SQLite3, together with other database products like MySQL, Oracle, PostgreSQL, etc. belongs to the family of databases called Relational Databases (RDBMS). In this type of database, data units and their internal relationships are organised into tables, each table representing an entity (e.g. customers, orders or relationship). The structure and organisation of these tables need to be established beforehand as the database schema. In Topic 1, we saw how the schema is set up in SQLite3 when we first create the necessary tables.
In contrast, NoSQL databases are schema-less. The data are organised in terms of documents. Some of these databases save data in JSON like forms, so the information could be mapped directly to dictionaries in our programming language. Because there is no need to predefine schema, the flexibility allows these types of databases for rapid prototyping of small projects.
At high level, the differences between these two types of databases are:
SQL database are known as Relational Databases; whereas NoSQL (Not Only SQL) databases are known as non-relational or distributed database.
SQL databases are table-based, each table consisting of rows of data; whereas NoSQL databases are document-based, key-value pairs, graph databases or widecolumn stores - there are no standard schema definitions.
SQL databases can be scaled vertically by increasing the power of hardware (e.g. CPU, RAM SSD) to achieve faster calculation when the load increases; NoSQL databases are scaled by increasing the number of servers in the resource pool to reduce the load.
SQL databases use SQL statements for defining and manipulating data; In NoSQL databases, the syntax to retrieve the collection of documents varies from database to database, depending on vendor’s implementation.
SQL databases are good fit for complex query intensive environment; NoSQL databases do not have standard interfaces to perform complex queries, and the queries themselves in NoSQL are not as powerful as SQL query language.
NoSQL databases are better for hierarchical data storage as they generally follow the key-value pair way of storing data similar to JSON data. They are also preferred for large data sets (big data) due to the distributed computing capabilities.
For high transactional based application (e.g. stock exchanges), SQL databases are still the best fit, as it is more stable and promises atomicity (i.e. complete update of databases, instead of incomplete or partial changes) and integrity of data. NoSQL databases are less comparable in high load or complex transactional applications, although vendors are working towards achieving that.

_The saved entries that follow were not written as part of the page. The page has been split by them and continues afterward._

| Crystal | System | Theory | Remark | ¹⁷O NMR quadrupolar coupling parameter C_Q [MHz] | EFG asymmetry parameter η |
|---|---|---|---|---|---|
| a-InGaZnO4 (cooling rate 3 K/ps) | O atom (bonded to 2 In and 1 Ga; 3.98 Å from the defect) at an O vacancy (charge +2; the missing O was bonded to 2 Ga and 1 Zn; nearest metals Ga at 1.9 Å, Zn at 1.9 Å, Ga at 2.0 Å, Zn at 3.2 Å and Zn at 3.3 Å) | DFT-r2SCAN | such values missed their lab check; a learned potential made the glass | 4.64 | 0.77 |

* hexagonal TiS [P-6m2], molybdenum on the titanium site, 1-in-18 replacement: GGA-PBEsol substitution energy 2.16 eV
* hexagonal Sc5Ge3 [P63/mcm], tantalum on the germanium site, 1-in-12 replacement: r²SCAN substitution energy 4.17 eV
* tetragonal CuAlI4 [I-4], silicon on the aluminum site, 1-in-5 replacement: GGA-PBEsol substitution energy 2.41 eV
* hexagonal Zr5Ge4 [P63/mcm], molybdenum on the zirconium site (8-fold site), 1-in-20 replacement: PET-MAD-S 1.6 (machine-learned potential) substitution energy 1.47 eV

formula & symmetry & case & method & result & measured \\
\hline
Fe$_2$CrMoO$_8$ & C2/m, no. 12 & - & PBE+U & lattice parameter a 10.20 Å; lattice constant b 9.523 Å; lattice constant c 7.022 Å; cell angle beta (conventional cell) 104.7 degrees & - \\
K$_3$BiNb$_2$O$_9$ & P4mm, no. 99 & +3.6% equibiaxial strain in (001) & rSCAN & electronic DOS in a window of about ±0.4 eV centered on the Fermi energy 0.184 states/eV per atom & - \\
Ca3NiO4F & I4/mcm & - & PBE+U & formation enthalpy -2.7 eV atom⁻¹ & - \\
MgGeN$_2$ & P3m1, no. 156 & - & DFT-PBE & G$_{VRH}$ 69.99 GPa; aggregate Young's modulus Y (VRH) 177.5 GPa; elastic tensor component C$_{11}$ 233.6 GPa; elastic tensor component C$_{12}$ 88.52 GPa; elastic tensor component C$_{13}$ 59.08 GPa; elastic tensor component C$_{33}$ 268.0 GPa & - \\
NbAs & I4$_1$md, no. 109 & -2% equibiaxial strain in (110) & PET-OMat-S (machine-learned potential) & mean atomic volume 17 Å^3/atom & unstrained NbAs (I41md): volume = 17.39 Å³/atom (diffraction) \\
NaBiTi2O6 & P4/mmm & - & vdW-DF-C09 & formation enthalpy -2.7 eV atom⁻¹ & - \\
GeSi$_{11}$ & Cm, no. 8 & - & DFT-PBE & m$_h$* (harmonic average over directions) 0.208 m_0 & - \\
SrGa$_2$ & P6/mmm, no. 191 & ε_[1$\bar{1}$00] = -4.5%, uniaxial & optB88-vdW & mean atomic volume 26 Å^3/atom & - \\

SQL databases emphasises on ACID properties (Atomicity, Consistency, Isolation and Durability), which are intended to guarantee validity even in the event of errors, power failures, etc. whereas the NoSQL databases follows the Brewer CAP theorem (Consistency, Availability and Partition tolerance).
NoSQL Database - MongoDB
The best way to see how a NoSQL Database operates is to test it out. For this purpose, we use MongoDB which is a popular document-centric NoSQL database.
https://www.mongodb.com/
You can see a NoSQL database in action by setting up a demo database at mLab (https:// mlab.com/), which is a cloud-based MongoDB provider. There is a free service where you can create a database instance to experiment and pilot trial projects.
Mongodb saves data in JSON like document. Here in our example, we have a demo database known as demo. In it, we have a collection (like a table in SQL) called user. There are three documents in user, which are organised like this:
output:
Each MongoDB document has a “_id” field, which, you will see later, is automatically created when data is added. It works like the Primary Key in SQL tables, which is used by the database for identification and access purpose.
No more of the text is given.